PROBLEM DETAILS: Among the lines below, copy exactly those from the one with "C -3.11 -15.574 5.779" through the one with "C -2.229 -9.347 6.665", counting both ends.

Stored data:

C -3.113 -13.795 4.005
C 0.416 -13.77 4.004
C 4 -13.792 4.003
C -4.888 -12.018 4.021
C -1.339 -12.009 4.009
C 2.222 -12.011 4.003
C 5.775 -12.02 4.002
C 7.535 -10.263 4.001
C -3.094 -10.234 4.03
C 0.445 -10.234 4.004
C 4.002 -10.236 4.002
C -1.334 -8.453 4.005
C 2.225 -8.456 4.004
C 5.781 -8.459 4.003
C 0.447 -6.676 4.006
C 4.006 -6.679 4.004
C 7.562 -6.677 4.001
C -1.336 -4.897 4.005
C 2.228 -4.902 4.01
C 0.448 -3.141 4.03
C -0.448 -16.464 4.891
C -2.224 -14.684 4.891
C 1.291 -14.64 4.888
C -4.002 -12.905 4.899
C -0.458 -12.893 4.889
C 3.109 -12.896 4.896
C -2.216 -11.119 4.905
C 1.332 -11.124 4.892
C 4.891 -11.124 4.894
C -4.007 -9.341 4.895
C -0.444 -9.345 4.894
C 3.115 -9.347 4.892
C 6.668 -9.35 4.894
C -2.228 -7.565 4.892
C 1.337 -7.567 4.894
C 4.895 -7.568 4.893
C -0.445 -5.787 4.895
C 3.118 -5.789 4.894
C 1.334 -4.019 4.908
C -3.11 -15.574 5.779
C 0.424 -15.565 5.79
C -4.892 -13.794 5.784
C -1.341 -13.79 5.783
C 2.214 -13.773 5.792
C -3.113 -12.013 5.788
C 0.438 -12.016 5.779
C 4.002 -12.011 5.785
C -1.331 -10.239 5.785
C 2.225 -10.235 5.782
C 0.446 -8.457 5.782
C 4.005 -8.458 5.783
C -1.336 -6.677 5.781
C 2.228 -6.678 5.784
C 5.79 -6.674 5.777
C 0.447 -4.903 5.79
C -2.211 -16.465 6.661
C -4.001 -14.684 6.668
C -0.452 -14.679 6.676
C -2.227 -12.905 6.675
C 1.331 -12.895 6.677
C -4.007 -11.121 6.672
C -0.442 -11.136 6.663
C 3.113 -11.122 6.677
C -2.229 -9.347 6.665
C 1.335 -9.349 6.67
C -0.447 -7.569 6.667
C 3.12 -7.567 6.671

FINISHED TASK:
C -3.11 -15.574 5.779
C 0.424 -15.565 5.79
C -4.892 -13.794 5.784
C -1.341 -13.79 5.783
C 2.214 -13.773 5.792
C -3.113 -12.013 5.788
C 0.438 -12.016 5.779
C 4.002 -12.011 5.785
C -1.331 -10.239 5.785
C 2.225 -10.235 5.782
C 0.446 -8.457 5.782
C 4.005 -8.458 5.783
C -1.336 -6.677 5.781
C 2.228 -6.678 5.784
C 5.79 -6.674 5.777
C 0.447 -4.903 5.79
C -2.211 -16.465 6.661
C -4.001 -14.684 6.668
C -0.452 -14.679 6.676
C -2.227 -12.905 6.675
C 1.331 -12.895 6.677
C -4.007 -11.121 6.672
C -0.442 -11.136 6.663
C 3.113 -11.122 6.677
C -2.229 -9.347 6.665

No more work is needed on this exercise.